DOCUMENT TEXT:
══════════
Show that $A = \{p\in\mathbb{ Q}^+\mid p^2<2\}$ contains no largest number and $B= \{p\in\mathbb {Q}^+\mid p^2>2\}$ contains no smallest number I was reading Principles of Mathematical Analysis - Walter Rudin. In the start (pg-11), it is shown that the equation $p^2 = 2$ is not satisfied by any rational $p$ i.e. $\sqrt{2}$ is irrational.
After this the book says:
"We now examine this situation a little more closely. Let $A$ be the set of all positive rationals $p$ such that $p^2 < 2$ and let $В$ consist of all positive rationals $p$ such that $p^2 > 2$. We shall show that $A$ contains no largest number and $В$ contains no smallest.
More explicitly, for every $p \in A$ we can find a rational $q \in A$ such that $p < q$, and for every $p \in В$ we can find a rational $q \in В$ such that $q < p$.
To do this, we associate with each rational $p > 0$ the number
$$
\begin{align}
q &= p - \frac{(p^2 - 2)}{p + 2} &(2)\\
&=\frac{2p + 2}{p + 2} &(3)\\
&\Rightarrow q^2 - 2 = \frac{2(p^2 - 2)}{(p + 2)^2} &(4)
\end{align}
$$
If $p \in A$ then $p^2 — 2 < 0$, (3) shows that $q > p$, and (4) shows that $q^2 < 2$. Thus $q \in A$. If $p \in В$ then $p^2 — 2 > 0$, (3) shows that $0 < q < p$, and (4) shows that $q^2 > 2$. Thus $q \in B$."
I am unable to follow this part, specially how we construct the equations (3) and (4). Can somebody explain?
 A: Equation 2 is the definition of $q$.  Rudin (or somebody) had the inspiration that this $q$ would work.  Adding some steps:$$\begin{align}
q &= p - \frac{(p^2 - 2)}{p + 2} &(2)\\
&=\frac {p(p+2)}{p+2}-\frac{(p^2 - 2)}{p + 2}\\
&=\frac{p^2+2p-p^2+2}{p+2}\\
&=\frac{2p + 2}{p + 2} &(3)\\
\Rightarrow q^2 - 2 &=\frac{4p^2+8p+4}{p^2+4p+4}-\frac{2p^2+8p+8}{p^2+4p+4}\\ &=\frac{2(p^2 - 2)}{(p + 2)^2} &(4)
══════════
TASK ITEM A:
From the thread about rationals with $p^2<2$ and $p^2>2$, please list the three numbered equations in the passage quoted from the book, each with its number.
TASK ITEM B:
Which equation does the reply in the thread about rationals with $p^2<2$ and $p^2>2$ call the definition of $q$?

DATASET:
══════════
Ti2ZnAc2CaO9 (space group P2_1/c, No. 14) / ML-HSE / high-frequency relative permittivity 4.70
amorphous Ni58Al42 oxynitride with 49% N / ML-r²SCAN (remark: a learned potential made the glass) / static dielectric constant 12.9
RuMg3B7 (space group I4_1/acd, No. 142), boron diffusing interstitially, path: the easiest / ML-r2SCAN on a learned potential's paths / activation barrier for hopping 0.56 eV
Zn2SiPTe2 (space group Imm2, No. 44), F_P defect, under the most favorable growth conditions for the defect / ML-r2SCAN with HSE06 band edges (remark: further charges may be stable) / defect formation energy at mid-gap 1.80 eV
Ca2NF (space group Fd-3m, No. 227), Li_Ca defect, under the most favorable growth conditions for the defect / ML-r2SCAN with HSE06 band edges (remark: further charges may be stable) / defect formation energy at mid-gap 0.73 eV
K3Sb (space group Fm-3m), O on Sb's site, in the growth that favours it most / ML-r2SCAN+rVV10 with HSE06 band edges (remark: further charges may be stable) / defect formation energy at mid-gap 1.51 eV
ScZnGe (space group P63/mmc) / ML-r²SCAN / room-temperature resistivity 31.9 μΩ cm
TaYSrBaO6 (space group R3, No. 146) / ML-r²SCAN / estimated energy band gap 4.33 eV
SnGaRbF6 (space group C222, No. 21) / ML-r²SCAN / E_form -2.79 eV/atom
La(111) deposited on TiSi-terminated Ti5Si3(0001) (Mn5Si3 structure) / ML-r2SCAN+rVV10 (remark: this method failed a lab check) / reversible work per unit area to separate the interface into two free surfaces 2.67 J/m^2
GaAgO2 (space group I-42d, No. 122), paired Ag-on-Ga and Ga-on-Ag antisites, charge: 0 / ML-r²SCAN / formation energy of a close antisite pair 2.53 eV
In2BaSe4 (space group Cccm, No. 66), (010) surface, from the bulk band edges / ML-r2SCAN+rVV10 / VBM depth below vacuum 4.33 eV
Ag3K2FrAs2 (space group R-3m, No. 166) / ML-r2SCAN+rVV10 / bulk modulus B 27.2 GPa
Tc4C3Sb (space group P6_3/mmc, No. 194) / ML-r2SCAN+rVV10 / G-modulus 149 GPa
PtSmGeBr7 (space group P-1, No. 2) / ML-r²SCAN / ε_elec from r2SCAN 4.34
KCl(100) deposited on CuAlSe2(101) / ML-r2SCAN+rVV10 with HSE06 band edges / Ev(film) - Ev(substrate) -2.64 eV
OsY2NaO6 (space group P2_1/c, No. 14), neutral V_O defect, in the oxygen-rich limit / ML-r²SCAN / ΔEf 4.80 eV
β-Al0.75In0.5Ga0.75O3–β-Al0.25In0.5Ga1.25O3 heterointerface, (001) orientation, at the in-plane lattice constant of β-Ga2O3 / an ML model of a dielectric-dependent hybrid + spin-orbit coupling (remark: this method failed a lab check) / Ec(second layer) - Ec(first layer) -0.23 eV
PdAgRh2 (space group P4/mmm, No. 123), (103) surface / an ML model of the study of adsorption in HSE06 (starting from r2SCAN's structures) / ΔE_ads(OH) at the HSE06 level 0.24 eV
scheelite-type Mo2BiLiO8 (space group I-4, No. 82), (101) surface, from the bulk band edges / ML-HSE / VBM depth below vacuum 7.48 eV
Bi4ReGdO10 (space group Cm, No. 8) / ML-HSE / high-frequency relative permittivity 6.12
TaAmSr2O6 (space group P2_1/c, No. 14), at 300 kelvin / ML-r²SCAN / κL (isotopically pure) 2.68 W/m·K
C9H7Br2FO2 (space group Cc, No. 9) / ML-r2SCAN+rVV10 / mh* 7.8 m₀
Pb0.5Ba0.5SnO3–KTaO3 heterointerface, (001) orientation, at the in-plane lattice constant of SrTiO3 / an ML model of a dielectric-dependent hybrid + spin-orbit coupling (remark: this method failed a lab check) / Ec(second layer) - Ec(first layer) 0.14 eV
crystalline PtNb gate electrode on a-Al2O3, with 2 O/nm² at the interface / ML-r²SCAN (remark: a learned potential made the glass) / unrelaxed Wad 2.90 J/m^2
arsenic-antimony-tellurium glass (48 at.% As, 14 at.% Sb and 38 at.% Te) / ML-r2SCAN+rVV10 (remark: a learned potential made the glass) / E_form 0.10 eV/atom
Na-Si-Ti-Y-O glass (cation ratio Na:Si:Ti:Y = 50:28:14:8) / ML-r2SCAN with HSE06's shift (remark: a learned potential made the glass; this method failed a lab check) / estimated Tauc gap 4.74 eV
AlSb–Ga0.6875In0.3125As heterointerface, (001) orientation, at the in-plane lattice constant of In0.25Al0.75As / ML-HSE06 + spin-orbit coupling (remark: this method failed a lab check) / Ev(first layer) - Ev(second layer) 0.54 eV
Ge(110) covered by YAu / ML-r²SCAN / γ_int -0.16 J/m^2
Ga (space group I4/mmm, No. 139), Zn at infinite dilution / ML-r²SCAN / solution energy referenced to the solute's elemental chemical potential 0.24 eV
Y3Cu4PbO6 (space group R3) / ML-r2SCAN+rVV10 / estimated energy band gap 0.04 eV
SnAu8Mg2 (space group Immm, No. 71) / ML-r²SCAN / estimated energy band gap 0.00 eV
══════════
YOUR SOLUTION A:
(2) $q = p - \frac{(p^2 - 2)}{p + 2}$
(3) $q = \frac{2p + 2}{p + 2}$
(4) $q^2 - 2 = \frac{2(p^2 - 2)}{(p + 2)^2}$

YOUR SOLUTION B:
Equation 2.